In topological graph theory, the Wilson operations are a group of six transformations on graph embeddings. They are generated by two involutions on embeddings, surface duality and Petrie duality, and have the group structure of the symmetric group on three elements. They are named for Stephen E. Wilson, who published them for regular maps in 1979;^[1] they were extended to all cellular graph embeddings (embeddings all of whose faces are topological disks) by Lins (1982).^[2]

The operations are: identity, duality, Petrie duality, Petrie dual of dual, dual of Petrie dual, and dual of Petrie dual of dual or equivalently Petrie dual of dual of Petrie dual. Together they constitute the group S3.

These operations are characterized algebraically as the only outer automorphisms of certain group-theoretic representations of embedded graphs.^[3] Via their action on dessins d'enfants, they can be used to study the absolute Galois group of the rational numbers.^[4]

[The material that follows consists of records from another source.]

Simulation summary

Ni2 Pd6 Ti1 (space group No. 12) | r2SCAN meta-GGA | formation enthalpy -0.3 eV per atom
Gd1 H2 I4 La1 (space group No. 187) | r²SCAN+rVV10 | formation enthalpy -1.4 eV per atom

{"compound": "SnPb5SiC", "space_group": "I-4, no. 82", "method": "r2SCAN meta-GGA", "remark": "doubtful: the cell and its end members may not have kept one structure", "energy of mixing ΔE_mix (reference states: SnPb5Si2 and SnPb5C2, both in space group I-4) [meV per atom]": 9.891}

DFT results

a regular O atom near the interface of amorphous HfO2 on amorphous InGaZnO4, 0.7 Å into the amorphous HfO2 from interface 2, total charge +1, reaction: O-H → H on another O, sought towards the channel's middle by r2SCAN + harmonic transition-state theory (remark: one path at one site in one model; only H's modes are counted; no tunnelling; not checked against measurements) → kinetic isotope effect on the reverse rate constant, k_H/k_D, at 125 °C 3.9, kinetic isotope effect on the reverse rate constant, k_H/k_D, at 400 °C 2.4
Simulation summary

Formula & Space group & System & Theory & Average distance from each atom to its closest neighbor [Å] & Film thickness t from the outermost nuclear positions [Å] & Shortest interatomic distance [Å] \\
\hline
orthorhombic Ag$_3$Sn(100) slab & - & 4.8 Å slab & r2SCAN & 2.944 & 2.596 & 2.935 \\
Ca3Sc2HfAs6 & C2/m & (010) surface, 11.8 Å film & r2SCAN & 2.690 & 10.60 & 2.568 \\
Cs2K2HgSb2 & R-3m & (11-20) surface, 6.1 Å film & HSE06 & 3.224 & 3.664 & 2.685 \\
half-Heusler ErNiSb & F-43m & (110) surface, 6.6 Å film & PBEsol & 2.607 & 4.579 & 2.547 \\
RuCo$_3$(11$\bar{2}$0) slab & P$\bar{6}$m2, No. 187 & 6.4 Å slab & PBEsol & 2.386 & 5.099 & 2.335 \\
NiAu2 & I4/mmm & (110) surface, 8.0 Å film & PBEsol & 2.574 & 6.074 & 2.535 \\
zircon dysprosium vanadate(110) slab & - & 7.6 Å slab & PBEsol & 1.800 & 6.944 & 1.693 \\
Si$_3$C$_2$Ge(110) slab & Pmn2$_1$, No. 31 & 8.9 Å slab & r2SCAN & 1.944 & 8.000 & 1.769 \\
MnFe$_3$(110) slab & P4/mmm, No. 123 & 7.8 Å slab & PBEsol & 2.383 & 5.827 & 2.377 \\
Ti2NbAl3 & Cmmm & (100) surface, 9.9 Å film & r2SCAN & 2.776 & 7.973 & 2.746 \\
Y$_5$NiAu$_4$(101) slab & P4/mmm, No. 123 & 13.8 Å slab & r2SCAN & 2.882 & 13.26 & 2.524 \\
Ta$_2$Cr(001) slab & I4/mmm, No. 139 & 4.8 Å slab & r2SCAN & 2.598 & 2.738 & 2.598 \\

One can also define corresponding operations on the edges of an embedded graph, the partial dual and partial Petrie dual, such that performing the same operation on all edges simultaneously is equivalent to taking the surface dual or Petrie dual. These operations generate a larger group, the ribbon group, acting on the embedded graphs. As an abstract group, it is isomorphic to ${\displaystyle S_{3}^{m}}$, the ${\displaystyle m}$-fold product of copies of the three-element symmetric group.^[5]